Well, I think we are mixing two concepts. There are at least two ways to do what we are talking about here.

Use Erlang / Elixir releases with hot code upgrade. I haven’t used this method in production to be fair. But it works when you have set of servers, where you deploy your application to, and the updated application will run on the same servers. By servers I mean OS instance, as in EC2 instance or a real hardware server, that stays the same during deployment. This method doesn’t really care about clustering, which may or may happen in parallel to hot upgrades. It’s just deploying new version of code, to the same servers that were running previous version of code, and there are hooks in GenServers and friends to handle state passing between ‘old version’ and ‘new version’ of code that was just deployed: https://hexdocs.pm/mix/Mix.Tasks.Release.html#module-hot-code-upgrades

Again, these days most of the things I work on are not deployed to such static/dedicated servers, but to a VMs created as needed by some piece of infrastructure, and discarded after the application shut downs. This is the way anything Docker-based or Kubernetes-based works.

Use clustering, no hot code upgrade but cluster starting and shutting down instances.

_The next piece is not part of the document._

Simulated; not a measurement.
{"formula": "Y5RuAg4", "space_group": "P4/mmm", "property": "plasma frequency and Fermi velocity", "method": {"name": "r²SCAN", "program": "The DFT code and BoltzTraP2 26.3.1", "known_error": "In our tests on 28 metals, its plasma frequencies missed the measured ones by 13% in the median and were mostly too high, most of all in the magnets Fe and FeSn, at 1.7 and 2.6 times the measured."}, "notes": ["BoltzTraP2 interpolated the bands from 588 irreducible k-points. The sums over the Fermi surface are at 300 K, without spin–orbit coupling. The plasma frequency is Drude's, unscreened. All electrons are taken to have one mean free path λ, which isn't calculated. Correlations that make electrons heavier are left out."], "values": {"plasma_frequency_eV": 4.19, "rms_fermi_velocity_1e5_m_per_s": 4.84, "resistivity_times_mean_free_path_1e-16_ohm_m2": 14.7, "lowest_plasma_frequency_eV": 4.06, "highest_plasma_frequency_eV": 4.25, "resistivity_times_mean_free_path_along_best_axis_1e-16_ohm_m2": 13.7, "resistivity_times_mean_free_path_along_worst_axis_1e-16_ohm_m2": 17.1}, "structure": {"cell": {"a": 3.541, "c": 18.273}, "sites": [["Y", "1a", 0, 0, 0], ["Y", "2g", 0, 0, 0.2037], ["Y", "2g", 0, 0, 0.411], ["Ru", "1d", 0.5, 0.5, 0.5], ["Ag", "2h", 0.5, 0.5, 0.1008], ["Ag", "2h", 0.5, 0.5, 0.3059]], "relaxed_in": "r²SCAN", "starting_structure": "a calculated one from the Alexandria database"}, "ground_state": {"method": "r²SCAN", "program": "dft", "energy_above_hull_meV_per_atom": 14, "magnetic_order": "none"}, "notes_on_the_results": {"notes": ["The plasma frequency is 4.25 eV in the ab plane and 4.06 along c, with a root mean square of 4.19. On their own k-mesh, these sums have 0.66 states per eV and atom at the Fermi level.", "The resistivity times λ is 13.7 × 10⁻¹⁶ Ω m² in the ab plane and 17.1 along c, with a harmonic mean of 14.7."]}, "run_times": {"this_property": ["r²SCAN single point with band energies (10 atoms, 256 k-points, bands at 45 k-points): 21 s on 4 vCPUs (AMD EPYC).", "r²SCAN single point with band energies, 6 runs (10 atoms, 256 k-points): from 9 s (bands at 108 k-points) to 21 s (bands at 320 k-points) on 16 vCPUs (AMD EPYC), summing to 1.7 min.", "BoltzTraP2, band interpolation and Boltzmann transport, 4 runs (10 atoms, 8 bands): from 7 s (45 irreducible k-points) to 10 s (588 irreducible k-points) on 4 vCPUs (AMD EPYC), summing to 34 s.", "Together these used 31 vCPU-minutes."]}}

This is method suitable to pass the in-memory state on deployments when you use something like Kubernetes. When you deploy new version to the cloud, the old instance(s) of application is/are still running on their own containers. During deployment, the piece of infrastructure you use creates new containers for the new release. These start their own little OS instances and run application. Now, here’s the moment where your infrastructure may establish a link between legacy version of application and new version of application, so you can pass state. Again, Gigalixir does that by default, I believe.

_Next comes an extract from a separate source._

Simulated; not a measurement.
{"formula": "BiCoPtO6", "space_group": "P-31c", "property": "electric field gradients and quadrupole couplings", "method": {"name": "r²SCAN+U (U = 2.3 eV on Co)", "program": "dft", "known_error": "In our tests on 74 crystals, none a known magnet or with a U, 83 quadrupole couplings lay typically 10% from the measured ones, but small ones can be far off, and in four salts with nearly degenerate d orbitals Fe's Mössbauer splittings were mostly 1.6 to 3 times too large."}, "notes": ["The gradients are for atoms at rest. Vzz is the tensor's principal value of largest size. A coupling is the size of eQVzz/h, for the isotope's tabulated quadrupole moment Q (Stone, IAEA, INDC(NDS)-0833, 2021, and for Bi arXiv:2503.19488). The gradients are calculated with harder PAW data than usual, which can change the gradients at elements other than Bi by about a tenth.", "Spin–orbit coupling is left out, which can move the gradients at and beside Bi and Pt. In our tests it moved some heavy elements' by next to nothing, and Bi's in Bi₂Se₃ by over half."], "caution": "Some of these results are doubtful; see the notes after them.", "values": {"sites": {"Bi": {"Vzz_1e21_V_per_m2": -9.03, "asymmetry": 0.0, "Vzz_axis": "along c", "isotope": "209Bi", "quadrupole_coupling_size_MHz": 92.2, "highest_NQR_line_MHz": 15.4}, "Co": {"Vzz_1e21_V_per_m2": 0.17, "asymmetry": 0.0, "isotope": "59Co", "quadrupole_coupling_size_MHz": 1.7, "highest_NQR_line_MHz": 0.364}, "Pt": {"Vzz_1e21_V_per_m2": null}, "O": {"Vzz_1e21_V_per_m2": -13.0, "asymmetry": 0.54, "isotope": "17O", "quadrupole_coupling_size_MHz": 8.04, "highest_NQR_line_MHz": 2.3}}}, "structure": {"cell": {"a": 5.059, "c": 9.163}, "sites": [["Bi", "2b", 0, 0, 0], ["Co", "2c", "1/3", "2/3", 0.25], ["Pt", "2d", "2/3", "1/3", 0.25], ["O", "12i", 0.0124, 0.3697, 0.1344]], "relaxed_in": "r²SCAN+U (U = 2.3 eV on Co)", "starting_structure": "a calculated one from the Alexandria database"}, "ground_state": {"method": "r²SCAN+U", "program": "dft", "energy_above_hull_meV_per_atom": 70, "magnetic_order": "none"}, "notes_on_the_results": {"notes": ["In 10²¹ V/m², Vzz comes out as −1.0 (asymmetry 0.00) at Pt. That isn't given as a value, since it's what is left of large parts that cancel, on which our codes have disagreed.", "By Löwdin's projections, Bi's p orbital along the axis of Vzz holds 0.55 electrons, and the two across it 0.51 each on average. These counts move charge from anions to cations, so they compare only between sites with like neighbours, and to about 0.03 electron. In our tests an imbalance of under 0.2 electron followed the gradient poorly.", "At Co and O, a coarser mesh of k-points may change the gradient by up to a quarter, or by 0.04 × 10²¹ V/m² where it is small.", "The remaining notes are on the crystal's structure and ground state.", "The crystal comes out as a metal with its U, which suits insulators: a U favours moments, and an order of charges or orbitals that would open a gap can be missed.", "Spin–orbit coupling takes the ground state's density of states at the Fermi level from 0.31 to 0.22 per eV per atom."]}, "run_times": {"this_property": ["r²SCAN+U single point with electric field gradients, 2 runs (18 atoms, 800 eV cutoff): 30 s (600 k-points) and 44 s (1,183 k-points) on 16 vCPUs (AMD EPYC).", "r²SCAN+U single point (18 atoms, 600 k-points): 19 s on 16 vCPUs (Intel Xeon).", "Together these used 25 vCPU-minutes."]}}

We are always using https://github.com/bitwalker/libcluster here to handle cluster formation and this is not really important here.

What is important is that you can listen to events when new nodes join or leave cluster. And example code can be seen here: https://github.com/smartcitiesdata/horde_connector/blob/master/lib/horde_connector.ex#L40

So you monitor the nodes in your cluster in some process, and get events when new node joined/left and you can decide to pass a state to this newly started node by sending some process running on that node message with the state.

There are at least two projects that allow you to abstract most of the details here and do a lot of the legwork for you, one is Swarm another one is Horde. With both you can start processes on the nodes in the cluster, and they will react to cluster formation providing hooks to pass state. With Swarm it’s a bit easier (https://hexdocs.pm/swarm/readme.html#process-handoff) but we observed some undeterministic behavior here, i.e. bugs. In theory it’s super sweet, however, and the API is really nice.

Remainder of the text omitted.